For this one, I am going to use an excellent explanation from grammarist.com
ability vs. capability vs. capacity
Ability, capability, and capacity are synonyms in many of their uses. All are frequently used to refer to one’s power to perform an action. For example, one might have the ability, capability, or capacity to read two books in a week. But capacity—which is extended figuratively in the senses it shares with the other verbs—has special uses it doesn’t share with the others. It tends to relate to volumes and quantities; for example, in the sentence, “The vehicle’s fuel capacity is 120 gallons,” capacity refers to the measure of the vehicle’s ability to hold and is not interchangeable with the other two verbs. “The vehicle’s fuel ability” would not sound right.

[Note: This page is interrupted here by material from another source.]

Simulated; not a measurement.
{"formula": "Ca2AlF8", "space_group": "C2/m", "property": "phonon spectrum", "method": {"name": "harmonic phonons by finite displacements in r²SCAN", "program": "The DFT code for the forces and phonopy 4.13 for the interpolation, with our own scripts for the force constants and sums", "known_error": "In our tests of r²SCAN on magnetic insulators, mostly with a U, the highest optical frequency at Γ, without any longitudinal shift, was typically 1% from the measured one and at worst 35% (17 crystals), and the entropy, which lacks the spins' part, up to 22% too low (4)."}, "notes": ["The force constants are from frozen waves at 6 distinct wavevectors, on a superlattice that is at least 8 Å across.", "The sums over the modes are given whether or not the crystal survives to each temperature, and leave out anharmonicity, thermal expansion and the spins' part.", "An instability between the calculated wavevectors could be missed, as could a weak one to a uniform strain.", "The Debye temperature is that of a Debye spectrum with the same mean frequency, and can lie far from the usual one, which rests on the sound waves.", "Wavevectors q are in the reciprocal axes of the conventional cell.", "The remaining notes are on the crystal's structure and ground state.", "Where the moments lie on non-metals, the gap in r²SCAN can be far narrower than a hybrid functional's.", "r²SCAN can choose the wrong magnetic order, or give one to a crystal that really has none."], "caution": "Some of these results are doubtful; see the notes after them.", "structure": {"cell": {"a": 9.584, "b": 7.031, "c": 4.5, "beta": 114.14}, "sites": [["Ca", "4i", 0.3396, 0, 0.6265], ["Al", "2a", 0, 0, 0], ["F", "4i", 0.0946, 0, 0.7158], ["F", "4i", 0.4028, 0, 0.1799], ["F", "8j", 0.133, 0.1766, 0.2366]], "relaxed_in": "r²SCAN", "starting_structure": "a calculated one from the Alexandria database"}, "values": {"has_imaginary_modes": null, "highest_frequency_cm-1": 671, "optical_frequencies_at_gamma_cm-1": [123, 123, 130, 148, 158, 171, 185, 192, 221, 225, 243, 245, 247, 255, 276, 292, 299, 304, 311, 324, 341, 357, 371, 416, 421, 451, 497, 564, 603, 624], "frequencies_at_zone_boundary_cm-1": {"q = (0, 0, 1/2)": [10, 83, 119, 128, 129, 145, 169, 170, 172, 195, 209, 213, 246, 247, 248, 249, 262, 267, 289, 291, 320, 335, 351, 372, 380, 383, 407, 408, 409, 535, 545, 627, 671], "q = (1, 0, 1/2)": [42, 75, 90, 109, 139, 152, 162, 166, 170, 204, 220, 226, 240, 245, 245, 264, 265, 266, 280, 284, 315, 354, 354, 356, 377, 390, 414, 423, 450, 545, 560, 604, 630], "q = (1/2, 1/2, 1/2)": [44, 114, 120, 133, 140, 152, 152, 173, 193, 208, 209, 215, 220, 225, 245, 248, 264, 268, 277, 287, 308, 343, 353, 366, 379, 382, 389, 426, 456, 536, 550, 618, 650], "q = (1, 0, 0)": [65, 86, 97, 97, 114, 139, 148, 156, 160, 174, 193, 220, 235, 242, 246, 252, 256, 268, 299, 304, 305, 316, 326, 337, 374, 388, 404, 408, 436, 497, 553, 636, 670], "q = (1/2, 1/2, 0)": [67, 79, 106, 121, 131, 136, 144, 158, 167, 192, 195, 210, 221, 223, 240, 244, 253, 276, 293, 302, 312, 322, 335, 356, 367, 370, 416, 422, 465, 497, 559, 615, 658]}, "dispersion_cm-1": {"(ζ, 0, 0)": {"ζ = 0": [0, 0, 0, 123, 123, 130, 148, 158, 171, 185, 192, 221, 225, 243, 245, 247, 255, 276, 292, 299, 304, 311, 324, 341, 357, 371, 416, 421, 451, 497, 564, 603, 624], "ζ = 1/2*": [52, 63, 92, 121, 125, 135, 143, 151, 164, 179, 196, 207, 212, 233, 239, 247, 270, 280, 288, 299, 312, 316, 333, 344, 370, 374, 403, 429, 430, 497, 556, 621, 649], "ζ = 1": [65, 86, 97, 97, 114, 139, 148, 156, 160, 174, 193, 220, 235, 242, 246, 252, 256, 268, 299, 304, 305, 316, 326, 337, 374, 388, 404, 408, 436, 497, 553, 636, 670]}, "(0, ζ, 0)": {"ζ = 0": [0, 0, 0, 123, 123, 130, 148, 158, 171, 185, 192, 221, 225, 243, 245, 247, 255, 276, 292, 299, 304, 311, 324, 341, 357, 371, 416, 421, 451, 497, 564, 603, 624], "ζ = 1/2*": [42, 66, 98, 114, 134, 140, 151, 152, 169, 190, 198, 215, 228, 233, 243, 244, 248, 281, 300, 304, 305, 326, 332, 343, 368, 374, 416, 423, 458, 497, 556, 635, 642], "ζ = 1": [65, 86, 97, 97, 114, 139, 148, 156, 160, 174, 193, 220, 235, 242, 246, 252, 256, 268, 299, 304, 305, 316, 326, 337, 374, 388, 404, 408, 436, 497, 553, 636, 670]}, "(0, 0, ζ)": {"ζ = 0": [0, 0, 0, 123, 123, 130, 148, 158, 171, 185, 192, 221, 225, 243, 245, 247, 255, 276, 292, 299, 304, 311, 324, 341, 357, 371, 416, 421, 451, 497, 564, 603, 624], "ζ = 1/4*": [65, 66, 84, 113, 144, 146, 157, 159, 176, 182, 196, 214, 219, 240, 243, 257, 262, 285, 286, 294, 311, 319, 347, 355, 369, 383, 409, 412, 430, 513, 552, 616, 650], "ζ = 1/2": [10, 83, 119, 128, 129, 145, 169, 170, 172, 195, 209, 213, 246, 247, 248, 249, 262, 267, 289, 291, 320, 335, 351, 372, 380, 383, 407, 408, 409, 535, 545, 627, 671]}}, "density_of_states": {"bin_width_cm-1": 40, "percent_of_modes": [1, 3, 7, 12, 8, 13, 11, 9, 7, 8, 7, 2, 2, 4, 0, 4, 2]}, "mean_frequency_cm-1": 288, "mean_frequency_by_element_cm-1": {"Ca": 218, "Al": 431, "F": 288}, "debye_temperature_of_the_mean_frequency_K": 553, "widest_gap_cm-1": 39, "branch_groups": [{"branches": 29, "range_cm-1": [0, 465], "kinetic_energy_percent": {"F": 74, "Ca": 21}}, {"branches": 2, "range_cm-1": [497, 564], "kinetic_energy_percent": {"F": 78, "Al": 22}}, {"branches": 2, "range_cm-1": [603, 671], "kinetic_energy_percent": {"Al": 55, "F": 45}}], "zero_point_energy_meV_per_atom": 53.6, "vibrational_free_energy_meV_per_atom": {"50 K": 53, "100 K": 52, "200 K": 41, "298 K": 21, "600 K": -77, "1000 K": -264}, "vibrational_entropy_J_per_K_mol_atoms": {"50 K": 1.4, "100 K": 5.6, "200 K": 15.1, "298 K": 22.8, "600 K": 38.5, "1000 K": 50.9}, "isochoric_heat_capacity_J_per_K_mol_atoms": {"50 K": 3.2, "100 K": 9.5, "200 K": 17.5, "298 K": 20.8, "600 K": 23.8, "1000 K": 24.5}, "isochoric_specific_heat_at_298_K_J_per_g_K": 0.884, "mean_on_site_force_constant_N_per_m": {"Ca": 129, "Al": 356, "F": 115}, "rms_displacement_along_one_axis_at_298_K_Å": null, "rms_displacement_along_one_axis_at_0_K_Å": null, "rms_displacement_by_axis_at_298_K_Å": null}, "ground_state": {"method": "r²SCAN", "program": "dft", "energy_above_hull_meV_per_atom": 61, "magnetic_order": "ferromagnetic", "kind_of_order_is_decided_in_this_method": false}, "notes_on_the_results": {"notes": ["No Born charges could be had, so the LO–TO splitting is left out near Γ, and the top of each band of modes may be too low. So may the highest frequency, and any gap between the bands may be too wide or not be real.", "No mode is imaginary at the wavevectors that were calculated. Between them the interpolation dips to 16i cm⁻¹ in a few modes, which is probably its own error.", "The mode of 10 cm⁻¹ at q = (0, 0, 1/2) is within the calculation's noise of zero, and so might be imaginary.", "The zone's boundary is listed only where a wave doubles the cell. The softest mode there has 99% of its kinetic energy on F. F moves furthest.", "The displacements are unsettled and may be far off, and the sums at 50 to 200 K are less sure than the rest, since they rest on the longest waves, which the interpolation makes too soft.", "The forces are those of its calculated ferromagnetic order at 0 K.", "The dispersion's lines are in the reciprocal axes of the conventional cell, and run from Γ up to the wave that doubles the primitive cell. A point with * is interpolated, which is least sure for the lowest branches, and can make a real mode imaginary. On a superlattice under 10 Å across, a low mode with * can be off by half or more, as one was in our test of HfVGe. Here the interpolation may well make the lowest modes too soft. Without the LO–TO splitting, its longitudinal modes may be too low at ζ = 0, and any interpolated point is less sure.", "The remaining notes are on the crystal's structure and ground state.", "The magnetic order is undecided, since the lowest states are too close to rank with confidence."]}, "run_times": {"this_property": ["r²SCAN single point, 92 runs (spin-polarised): from 15 s (11 atoms, 480 k-points) to 3.3 min (22 atoms, 240 k-points) on 16 vCPUs, summing to 88 min.", "PBEsol single point (11 atoms, 75 k-points, spin-polarised): 10 s on 4 vCPUs (Intel Xeon).", "PBEsol single point (11 atoms, 704 k-points, spin-polarised): 8 s on 16 vCPUs (AMD EPYC).", "PBEsol relaxation, 3 runs (11 atoms, spin-polarised): from 6 s (288 k-points, 3 steps) to 18 s (147 k-points, 10 steps) on 16 vCPUs, summing to 32 s.", "PBEsol single point with band energies, 2 runs (11 atoms, 704 k-points, spin-polarised): 8 s (bands at 21 k-points) and 26 s (bands at 462 k-points) on 16 vCPUs.", "phonopy, phonon spectrum and thermal properties from given force constants (11 atoms): 3 s on 4 vCPUs (AMD EPYC).", "phonopy, phonon density of states from given force constants (11 atoms): 3 s on 4 vCPUs (AMD EPYC).", "phonopy, phonon dispersion from given force constants (11 atoms): 2 s on 4 vCPUs (AMD EPYC).", "Together these used 24 vCPU-hours."]}}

Another distinction commonly drawn between ability and capacity holds that, in humans and animals, capacities are inborn, while abilities are learned. For instance, a child might be born with the capacity to become a chef, but the ability to cook must be learned
Capability, meanwhile, often refers to extremes of ability. For instance, if you say you have the ability to write well, I might ask whether you have the capability to write a 10-page essay by tomorrow. Also, capabilities tend to be either-or propositions, while ability tends to come in degrees. For example, I might say that while I have the ability to write, I don’t have the capability to write a novel. But as with most of the other distinctions between these words, the lines are blurry, and the words are interchangeable despite the general usage patterns.